Sound effects related to the timbre

Audio effects that controls timbre are for example equalizers and filters. An equalizer is a collection of filters. Anytime you give an amplitude at a specific frequency that’s going to be a filter and it’s manipulating the timbre.

Sound Propagation

Propagation is how we describe the sounds moving through a medium. Sound can extend through air, metal, wood or water. And in each one of those mediums it actually goes at a different rate or speed. It does take time for sound to get from one place to another, generally about 340 meters per second. Propagation for sound can be an air column like in a flute, that transmits the vibrations of its molecules to their neighbours, thus expanding in the room. As the air molecules follows different patterns it changes the air pressure  and create what we know as the wave of a sound. Our brain is capable to distinguish the arrival times of sound. This capability allows us to locate sounds coming from left or right. Manipulation of delay times can change our sense of sounds moving through the air.
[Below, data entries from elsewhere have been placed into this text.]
Ge 0.857 9.567 2.745
Ge -2.606 2.612 2.753
Ge 4.347 6.079 2.755
S -4.353 6.091 4.149
S -0.862 2.605 4.152
S 2.598 2.597 4.15
S -0.879 6.093 4.166
S 2.603 6.085 4.161
S -0.88 9.548 4.166
S 2.602 9.557 4.16
S -0.861 13.037 4.152
S 0.842 0.864 6.745
S -2.606 7.824 6.786
S 0.877 7.824 6.828
S 4.297 7.824 6.813
S -2.63 4.341 6.897
S 0.895 4.353 6.902
S 4.321 4.357 6.898
S 0.892 11.292 6.899
Ge -0.824 0.867 8.136
Ge -0.939 7.822 8.167
Ge 2.593 7.831 8.231
Ge -0.872 4.346 8.271
Cr -4.378 7.84 8.29
Ge -0.872 11.294 8.271
Ge 2.606 4.304 8.382
Ge -4.349 4.408 8.377
S -0.89 2.574 9.623
S -0.865 6.103 9.641
S 6.056 6.112 9.625
S -0.86 9.536 9.642
S 2.591 6.136 9.681
S 2.596 9.529 9.68
S 2.616 2.65 9.796
S -4.349 6.068 9.784

Cr in place of one Ge atom (CrGe15S32, charge -1, atomic moments summing to 2.5 μB), loosely relaxed in r2SCAN+rVV10:
48
Lattice="6.9519 6.9519 0 -6.9519 6.9519 0 0 0 11.007" pbc="T T T"
S -2.582 4.343 1.333
S 0.902 4.349 1.337
S -6.061 7.819 1.329
S -2.59 7.821 1.326
S 0.889 7.82 1.339
S 4.369 7.82 1.346
S -2.582 11.298 1.332
S 0.902 11.291 1.334
Ge 0.876 2.605 2.74
Ge -6.077 6.08 2.739
Ge -2.602 6.087 2.74
Ge -2.603 9.555 2.74
Ge 0.868 9.559 2.749
Ge -2.599 2.611 2.753
Ge 0.867 6.081 2.751
Ge 4.353 6.077 2.752
S -0.86 2.606 4.161
S -4.342 6.088 4.153
S -0.871 6.087 4.16
S 2.609 6.081 4.161
S -4.341 9.552 4.155
S -0.871 9.556 4.158
S 2.609 9.561 4.16
S -0.86 13.035 4.161
S -2.599 7.814 6.758
S 0.885 7.826 6.821
S 4.352 7.827 6.831
S 4.317 4.342 6.884
S -2.632 4.354 6.876
S 0.869 4.358 6.876
Relaxed crystal structures

Al2TeS4 (I4/m), relaxed in r2SCAN+rVV10:
{"group": "I4/m", "cell": {"a": 7.284, "c": 6.063}, "sites": [["Te", "2a", 0, 0, 0], ["Al", "4d", 0, 0.5, 0.25], ["S", "8h", 0.1617, 0.3333, 0]]}

Al2SeS4 (I4/m), relaxed in r2SCAN+rVV10:
{"group": "I4/m", "cell": {"a": 6.992, "c": 6.097}, "sites": [["Se", "2a", 0, 0, 0], ["Al", "4d", 0, 0.5, 0.25], ["S", "8h", 0.1641, 0.3232, 0]]}

Al2TeS4 (C2/m), relaxed in r2SCAN+rVV10:
{"group": "C2/m", "cell": {"a": 17.948, "b": 3.717, "c": 4.867, "beta": 91.07}, "sites": [["Al", "4i", 0.3189, 0, 0.9799], ["Te", "2a", 0, 0, 0], ["S", "4i", 0.2032, 0, 0.7549], ["S", "4i", 0.4192, 0, 0.7256]]}

Al2TeS4 (P42/mnm), relaxed in r2SCAN+rVV10:
{"group": "P4_2/mnm", "cell": {"a": 5.159, "c": 12.602}, "sites": [["Te", "2a", 0, 0, 0], ["Al", "4d", 0, 0.5, 0.25], ["S", "8j", 0.2685, 0.2685, 0.1442]]}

Sound effects related to propagation

Every surface will reflect differently the sound from an instrument or another sound source. The sense of space is based sound reflecting off objects and taking the time to get there in a different amount of time from all those different surfaces. What we do in a sound mix related to propagation is based on creating a sense of space and a depth and a real location. As the reverb of waves may be different from on room to another, sound bouncing off a surface with different propagation can simulate different room effects. Sound effects like delay, reverb, phasers and flangers actually relate to propagation manipulation and are acountable for spatial effects.

Amplitude of sound

The amplitude relates to the volume of a sound. If frequency and pitch are related to the length of the wave, the amplitude could be seen as the thickness or width of the sound wave. Graphically we can describe it as how wide a sound wave compresses the air as it moves in longitudinal waves. Rarefaction is the way that the air gets lesser with each swing of the wave. That is what we perceive as louder or quieter. A high amplitude makes a sound louder. Amplitude is measured in decibels. Decibel is a relative measure. We measure amplitude in many places.

  • In the air we use the measure Decibels of Sound Pressure Level, aka dBSPL. dBSPL is related to the threshold of hearing, so a dBSPL of 0 it’s the quietest thing we can hear in the air.
  • In digital environments the amplitude is measures at full scale with dBFS, with a 0 being the loudest thing that can be represented in the computer and going backwards in the scale to quietness.

Therefore in most mixing software and hardware you see negative DB scales, but positive DB scales if you’re measuring loudness in the air. Technically amplitude and loudness are different things, though in common language use we often don’t distinguish them. Amplitude can be measured, while loudness is an individual perception of volume. Amplitude is a primary function of mixing. We control the amplitudes of our tracks making them relative to each other. This way we sculpt a soundscape of individual sounds or tracks to a sound relief we call mix.

Sound effects related to Amplitude

The idea of panning is to control the level between the two speakers. And there are plugins controlling the amplitude of the signal over time like expanders, gates, compressors and limitors.